Secretary of State Marco Rubio certainly understands this. In February 2024, he became the first U.S. senator to visit Paraguay in 40 years. Just six months ago, Rubio hosted a ceremony at the State Department to celebrate the new Status of Forces Agreement under which U.S. troops might operate inside the country while on joint operations and exercises. Transforming that into a more permanent agreement is simply a matter of President Donald Trump and Rubio signaling their desire.

To Trump and Rubio’s credit, they are willing to break with decades of diplomatic inertia to reconsider American priorities. This is one of the reasons why the Trump administration has moved to embrace the Democratic Republic of Congo. Economists and geologists estimate that more than $24 trillion in strategic minerals, metals, and rare earths lie buried inside Africa’s second-largest country. While previous administrations have largely deferred the DRC’s resources to China, Trump has sought to deal with President Felix Tshisekedi to win a share of the DRC’s rare earths for American industry.

The problem is the DRC itself. Just as two decades ago, pundits spoke of Afghanistan’s economic potential because of the potentially multitrillion-dollar windfall buried underneath its mountains, the DRC’s mineral wealth means nothing if companies are unable to extract it because of instability. Tshisekedi does not help. To deflect attention from his own inabilities, he has fanned ethnic tensions not only in eastern DRC but in Western DRC as well. While the Trump administration condemns the M23 insurgency or alleges Rwandan roots, the reality is that it began as a good governance movement seeking implementation of promised reforms. A 2024 embed with the group showed that it provided better security and communal peace than Tshisekedi’s regime. Corruption hampers the success of any DRC contracts. The DRC remains among the world’s most corrupt countries, with no improvement since Tshisekedi came to power.
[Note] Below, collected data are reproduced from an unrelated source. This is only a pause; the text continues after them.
ML-r2SCAN+rVV10 predicts that CsSnVTe4 (space group P21/m) has an estimated VBM–CBM gap of 0.3 eV.

ML-r2SCAN gives Co3TaTi4 (space group Pmmm) a B0 of 154 GPa.

ML-r2SCAN+rVV10 predicts that amorphous Si42B32Ta26 oxide (remark: a learned potential made the glass) has a density ρ of 3.7 g/cc.

ML-r2SCAN predicts that the (2-1-14) surface of LaGaTeO6 (space group P-31c) has an ionisation energy of 6.6 eV.

ML-r2SCAN predicts that C32Cs6Te9 (space group Imm2) has an E_form of -0.2 eV atom⁻¹.

ML-PBEsol with spin–orbit coupling gives CsPd2Sb2 (space group C2/m) an electron-phonon resistivity at 300 K of 35 uOhm cm.

ML-r2SCAN gives a (110)-oriented Ge2La3Rh6Si surface (space group Fm-3m) a ΔE_F* (r2SCAN) of -2.4 eV.

ML-r2SCAN with hybrid band edges gives a Sm0.9Ba0.1O1.45 gate dielectric on 4H-SiC (remark: a learned potential made the glass; this method failed a lab check; 4f levels left out) a conduction band offset (CBO, the insulator minus the semiconductor) of -0.4 eV.

ML-r2SCAN gives amorphous Si89Ti11 oxide (remark: a learned potential made the glass) an energy of formation per atom of -2.9 eV atom⁻¹.

ML-r2SCAN, quasi-harmonic to first order predicts that NiTa3 (space group Pm-3n) has a mean linear thermal expansion coefficient at 300 K from r2SCAN of 6 ×10⁻⁶ K⁻¹.

ML-r2SCAN+rVV10 gives Ca9N4PSb2 (space group P-1) an E_form of -1.1 eV atom⁻¹.

ML-HSE06 with spin–orbit coupling predicts that the In0.125Al0.6875Ga0.1875N/InAlN (In fraction 0.375) heterojunction on ZnO(0001) (remark: this method failed a lab check) has an Ev(first layer) - Ev(second layer) of -0.3 eV.

ML-r2SCAN gives an amorphous SiO2/HfO2 gate stack with 3.6×10¹⁴ cations/cm² in its 50% Ca–50% Yb oxide dipole layer (remark: a learned potential made the glass; this method failed a lab check; the HfO2 is largely crystalline) a gate threshold voltage shift of -0.60 V.

ML-r2SCAN gives MnPtAuZn (space group Imm2) an E_form of -0.5 eV atom⁻¹.

ML-r2SCAN predicts that CsAu(NH3) (space group C2/c) has an isotopically pure average lattice thermal conductivity at 300 K (r2SCAN, BTE) of 1.2 W m-1 K-1.

ML-r2SCAN gives zinc fluorogermanate (ZnGeF6) (space group R-3) a conduction-band effective mass of 0.5 m_0.

ML-r2SCAN+rVV10 predicts that Tl(10-10) grown on Ba4Ta2O9(0001) (remark: this method failed a lab check) has an ideal work of separation of 0.6 J m⁻².

ML-r2SCAN predicts that C in Pt at 400 K has a free energy of solute segregation to grain boundaries of -0.4 eV.

ML-r2SCAN+rVV10 with HSE06 band edges predicts that a carbon atom occupying an arsenic lattice site in arsenious sulfide (As2S3) (space group P-1) (at the defect's most favorable μ limit) (remark: further charges may be stable) has a defect formation energy at mid-gap of 2.1 eV.

ML-r2SCAN gives the (111) surface of La4Y2O9 (space group P21/c) (from the bulk band edges) an ionisation energy of 5.4 eV.

ML-r2SCAN predicts that Mg6In15Sb3Pd16 (space group C2/m) has a bare plasma frequency ωpl of 4.0 eV.

ML-r2SCAN gives the ZrSi2/Ge(001) metal-semiconductor junction a specific interfacial energy of 0.5 J m⁻².

ML-r2SCAN predicts that Bi7ClO13Zn3 (space group R3c) has a B0 of 50 GPa.

ML-r2SCAN predicts that largely disordered TaNi deposited on Al2O3, interfacial oxygen 4.5 nm⁻² (remark: a learned potential made the glass) has an unrelaxed work of separation of 2.7 J m⁻².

Paraguay is an emerging economy that has struggled in the same surveys, but it outperforms the DRC and is immune to the insurgencies and government instability that the DRC faces. At the same time, it has the basic infrastructure — roads and airports — that the DRC lacks. Most importantly, it can be a hub, if not the source, of strategic minerals and metals. Paraguay is nearly as close to Chile’s lithium-rich Antofagasta region as the Chilean capital Santiago. It likely has its own lithium in saline groundwater trapped beneath its Chaco region.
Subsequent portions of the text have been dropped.